This system operates on a tier system with offenders remaining on the register for eight years, 15 years or the remainder of their lives, depending on the severity of their crimes. Some states created registers noting the name, date of birth, address, employment, motor car registration and intended travel arrangements, were created later to feed into this federal system and help law enforcement track offenders who move around the country. Offenders were compelled to register and some to report frequently to police.
But there was no appetite for a register open to the public because, as then Federal Minister for Justice and Customs, Senator Chris Ellison said in 2002 “in other countries public disclosure has led to attacks against offenders or innocent people being mistaken for offenders.”
This year, the Liberal-National Party government of Western Australia broke ranks and went its own way with legislation to establish its three-tiered register, open to the public – with restrictions.
The first tier is for sex offenders who have gone underground and failed to comply with their reporting requirements. They’ll have their name and aliases, photograph, date of birth, and physical descriptions on open display.

Work request 1:
Using the text on sex offender registers, answer these short questions.
(a) Which office did Senator Chris Ellison hold when he spoke in 2002?
(b) Which state's government broke ranks with legislation for a three-tiered register?
(c) Which sex offenders does the first tier cover?
Work request 2:
List every kind of detail that, according to the text on sex offender registers, first-tier offenders will have on open display.

Information shown:
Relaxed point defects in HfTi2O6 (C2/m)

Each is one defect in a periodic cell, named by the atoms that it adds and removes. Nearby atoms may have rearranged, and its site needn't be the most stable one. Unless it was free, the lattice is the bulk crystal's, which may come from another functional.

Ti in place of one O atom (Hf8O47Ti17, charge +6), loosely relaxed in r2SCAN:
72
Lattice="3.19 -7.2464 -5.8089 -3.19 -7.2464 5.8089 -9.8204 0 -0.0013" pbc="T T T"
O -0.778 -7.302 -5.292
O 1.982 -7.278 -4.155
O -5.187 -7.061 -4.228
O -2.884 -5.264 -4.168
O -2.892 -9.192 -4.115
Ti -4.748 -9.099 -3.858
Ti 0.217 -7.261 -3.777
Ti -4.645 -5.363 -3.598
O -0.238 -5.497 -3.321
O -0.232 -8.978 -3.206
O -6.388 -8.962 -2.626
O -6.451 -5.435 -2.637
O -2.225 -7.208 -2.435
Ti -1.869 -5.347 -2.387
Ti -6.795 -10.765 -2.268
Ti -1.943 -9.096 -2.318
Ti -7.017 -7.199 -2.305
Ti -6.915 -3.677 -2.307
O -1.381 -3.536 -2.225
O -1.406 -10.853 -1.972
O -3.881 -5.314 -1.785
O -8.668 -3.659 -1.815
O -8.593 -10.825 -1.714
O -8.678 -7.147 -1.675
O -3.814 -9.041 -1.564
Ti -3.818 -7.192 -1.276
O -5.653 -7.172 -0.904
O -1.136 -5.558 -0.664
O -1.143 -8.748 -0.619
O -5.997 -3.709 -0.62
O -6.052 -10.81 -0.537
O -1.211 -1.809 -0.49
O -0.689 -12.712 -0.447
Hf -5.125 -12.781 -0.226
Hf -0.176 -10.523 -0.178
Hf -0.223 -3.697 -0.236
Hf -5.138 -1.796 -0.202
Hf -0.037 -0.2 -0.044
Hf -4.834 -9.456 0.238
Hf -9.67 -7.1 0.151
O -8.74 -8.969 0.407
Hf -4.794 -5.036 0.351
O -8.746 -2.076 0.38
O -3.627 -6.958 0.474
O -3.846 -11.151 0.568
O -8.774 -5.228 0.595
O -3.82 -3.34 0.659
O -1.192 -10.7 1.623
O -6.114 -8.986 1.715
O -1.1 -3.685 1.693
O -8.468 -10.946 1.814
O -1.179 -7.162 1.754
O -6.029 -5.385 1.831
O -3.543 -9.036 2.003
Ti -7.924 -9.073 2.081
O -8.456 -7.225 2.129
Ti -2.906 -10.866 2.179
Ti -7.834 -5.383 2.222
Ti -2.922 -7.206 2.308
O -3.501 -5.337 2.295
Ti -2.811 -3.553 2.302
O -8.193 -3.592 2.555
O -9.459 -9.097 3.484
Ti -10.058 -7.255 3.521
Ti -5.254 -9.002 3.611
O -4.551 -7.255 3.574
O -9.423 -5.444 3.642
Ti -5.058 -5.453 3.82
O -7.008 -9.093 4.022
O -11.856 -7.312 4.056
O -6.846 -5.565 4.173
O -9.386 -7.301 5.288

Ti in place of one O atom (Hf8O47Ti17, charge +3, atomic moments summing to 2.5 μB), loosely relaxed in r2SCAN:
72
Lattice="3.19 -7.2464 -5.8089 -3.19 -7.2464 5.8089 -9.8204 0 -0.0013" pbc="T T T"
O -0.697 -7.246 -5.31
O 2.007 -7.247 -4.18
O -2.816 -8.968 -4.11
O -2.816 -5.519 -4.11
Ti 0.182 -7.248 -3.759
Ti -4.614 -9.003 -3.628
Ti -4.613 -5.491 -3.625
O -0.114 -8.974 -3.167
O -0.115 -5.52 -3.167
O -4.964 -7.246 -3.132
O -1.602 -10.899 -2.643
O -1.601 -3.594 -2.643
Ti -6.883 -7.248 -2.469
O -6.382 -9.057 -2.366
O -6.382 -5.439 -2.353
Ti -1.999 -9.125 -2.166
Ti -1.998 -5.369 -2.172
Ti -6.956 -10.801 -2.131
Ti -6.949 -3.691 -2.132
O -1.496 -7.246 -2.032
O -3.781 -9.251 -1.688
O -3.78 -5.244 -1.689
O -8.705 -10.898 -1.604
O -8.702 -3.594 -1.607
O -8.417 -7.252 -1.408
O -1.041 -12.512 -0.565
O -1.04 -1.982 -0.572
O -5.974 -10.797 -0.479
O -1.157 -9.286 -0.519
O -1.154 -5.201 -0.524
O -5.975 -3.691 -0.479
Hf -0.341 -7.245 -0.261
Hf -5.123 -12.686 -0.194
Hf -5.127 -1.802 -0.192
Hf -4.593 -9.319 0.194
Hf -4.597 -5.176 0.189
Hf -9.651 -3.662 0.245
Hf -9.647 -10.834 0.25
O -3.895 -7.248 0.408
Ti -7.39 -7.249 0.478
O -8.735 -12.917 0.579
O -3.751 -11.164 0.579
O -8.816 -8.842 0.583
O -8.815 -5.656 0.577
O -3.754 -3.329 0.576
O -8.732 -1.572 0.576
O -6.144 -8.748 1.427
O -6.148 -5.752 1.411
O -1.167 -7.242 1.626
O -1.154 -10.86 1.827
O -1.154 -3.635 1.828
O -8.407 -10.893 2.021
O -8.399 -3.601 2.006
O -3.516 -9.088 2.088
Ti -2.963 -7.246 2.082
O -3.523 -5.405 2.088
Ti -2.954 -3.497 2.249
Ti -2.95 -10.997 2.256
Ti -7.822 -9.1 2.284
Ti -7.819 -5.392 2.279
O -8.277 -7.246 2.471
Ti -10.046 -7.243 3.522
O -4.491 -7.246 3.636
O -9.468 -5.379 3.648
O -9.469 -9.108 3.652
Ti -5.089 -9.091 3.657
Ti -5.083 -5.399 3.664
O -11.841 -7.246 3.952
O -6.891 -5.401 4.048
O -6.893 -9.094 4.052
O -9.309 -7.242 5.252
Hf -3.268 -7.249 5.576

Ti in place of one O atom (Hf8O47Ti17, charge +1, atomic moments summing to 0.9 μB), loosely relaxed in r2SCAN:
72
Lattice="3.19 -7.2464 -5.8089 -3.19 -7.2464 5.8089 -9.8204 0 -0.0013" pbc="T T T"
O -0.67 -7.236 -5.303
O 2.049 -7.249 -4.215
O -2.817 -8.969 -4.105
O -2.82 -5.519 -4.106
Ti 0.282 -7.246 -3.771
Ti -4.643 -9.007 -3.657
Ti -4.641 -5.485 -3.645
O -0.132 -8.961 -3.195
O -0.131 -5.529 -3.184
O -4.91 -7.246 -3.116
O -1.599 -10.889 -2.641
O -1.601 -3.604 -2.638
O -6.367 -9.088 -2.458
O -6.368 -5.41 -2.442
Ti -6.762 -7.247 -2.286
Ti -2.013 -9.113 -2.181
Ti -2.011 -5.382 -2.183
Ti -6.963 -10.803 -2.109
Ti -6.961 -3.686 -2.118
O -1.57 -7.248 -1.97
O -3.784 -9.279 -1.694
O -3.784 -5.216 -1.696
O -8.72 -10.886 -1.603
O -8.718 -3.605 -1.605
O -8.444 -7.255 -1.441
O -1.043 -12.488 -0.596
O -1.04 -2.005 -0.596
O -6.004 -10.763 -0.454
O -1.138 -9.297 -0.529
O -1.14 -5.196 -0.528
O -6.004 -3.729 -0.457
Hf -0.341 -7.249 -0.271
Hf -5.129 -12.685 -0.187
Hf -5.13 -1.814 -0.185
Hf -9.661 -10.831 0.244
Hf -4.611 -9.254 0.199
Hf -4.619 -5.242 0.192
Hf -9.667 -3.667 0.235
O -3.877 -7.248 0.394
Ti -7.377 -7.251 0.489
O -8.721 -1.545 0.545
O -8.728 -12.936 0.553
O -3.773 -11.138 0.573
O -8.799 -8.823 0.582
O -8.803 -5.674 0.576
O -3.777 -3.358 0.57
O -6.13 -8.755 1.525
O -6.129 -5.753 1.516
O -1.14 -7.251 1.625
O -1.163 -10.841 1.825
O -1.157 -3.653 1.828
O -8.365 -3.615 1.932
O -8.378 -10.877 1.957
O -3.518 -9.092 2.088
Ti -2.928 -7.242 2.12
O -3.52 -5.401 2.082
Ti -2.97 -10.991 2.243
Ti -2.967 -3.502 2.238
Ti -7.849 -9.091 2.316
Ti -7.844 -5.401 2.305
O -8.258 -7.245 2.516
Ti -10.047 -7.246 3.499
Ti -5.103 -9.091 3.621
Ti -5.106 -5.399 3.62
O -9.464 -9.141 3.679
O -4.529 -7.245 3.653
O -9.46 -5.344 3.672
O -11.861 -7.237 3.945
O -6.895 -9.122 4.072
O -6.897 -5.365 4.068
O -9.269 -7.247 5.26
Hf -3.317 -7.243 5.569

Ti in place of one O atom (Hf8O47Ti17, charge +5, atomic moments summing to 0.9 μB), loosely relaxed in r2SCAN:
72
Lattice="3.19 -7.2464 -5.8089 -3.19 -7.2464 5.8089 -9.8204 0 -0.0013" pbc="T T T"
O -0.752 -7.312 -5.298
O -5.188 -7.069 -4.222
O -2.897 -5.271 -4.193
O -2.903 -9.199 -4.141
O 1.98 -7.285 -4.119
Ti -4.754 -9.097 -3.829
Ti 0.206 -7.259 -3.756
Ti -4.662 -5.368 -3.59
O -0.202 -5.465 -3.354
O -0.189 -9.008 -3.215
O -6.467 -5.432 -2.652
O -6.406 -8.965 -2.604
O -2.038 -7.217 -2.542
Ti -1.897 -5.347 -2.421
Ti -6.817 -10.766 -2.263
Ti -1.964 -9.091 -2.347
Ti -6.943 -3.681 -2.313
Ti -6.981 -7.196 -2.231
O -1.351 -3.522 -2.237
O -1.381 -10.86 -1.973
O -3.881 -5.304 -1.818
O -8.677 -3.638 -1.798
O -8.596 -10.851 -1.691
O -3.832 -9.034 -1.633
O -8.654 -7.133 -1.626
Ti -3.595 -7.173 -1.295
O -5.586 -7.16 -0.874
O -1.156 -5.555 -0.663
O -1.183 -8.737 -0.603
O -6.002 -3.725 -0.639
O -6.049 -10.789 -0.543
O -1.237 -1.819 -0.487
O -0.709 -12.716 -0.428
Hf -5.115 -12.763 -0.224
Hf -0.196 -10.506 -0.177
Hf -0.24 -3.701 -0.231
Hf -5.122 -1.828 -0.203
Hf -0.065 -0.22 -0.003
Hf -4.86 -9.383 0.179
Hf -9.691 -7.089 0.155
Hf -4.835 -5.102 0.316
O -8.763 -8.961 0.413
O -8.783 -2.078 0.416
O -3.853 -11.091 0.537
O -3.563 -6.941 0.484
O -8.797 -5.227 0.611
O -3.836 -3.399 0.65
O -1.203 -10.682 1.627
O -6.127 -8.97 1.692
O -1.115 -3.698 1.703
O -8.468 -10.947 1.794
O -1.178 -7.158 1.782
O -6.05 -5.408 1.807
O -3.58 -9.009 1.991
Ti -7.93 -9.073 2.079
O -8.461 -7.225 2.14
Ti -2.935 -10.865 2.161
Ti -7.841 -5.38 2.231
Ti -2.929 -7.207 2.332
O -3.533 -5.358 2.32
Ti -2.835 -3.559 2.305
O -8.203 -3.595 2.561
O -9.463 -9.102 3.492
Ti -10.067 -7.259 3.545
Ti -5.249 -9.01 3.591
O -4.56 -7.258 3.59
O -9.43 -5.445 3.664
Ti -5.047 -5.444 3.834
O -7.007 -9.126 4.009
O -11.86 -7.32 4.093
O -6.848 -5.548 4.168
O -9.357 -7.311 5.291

Written response 1:
(a) Federal Minister for Justice and Customs
(b) Western Australia
(c) Those who have gone underground and failed to comply with their reporting requirements

Written response 2:
- Name
- Aliases
- Photograph
- Date of birth
- Physical descriptions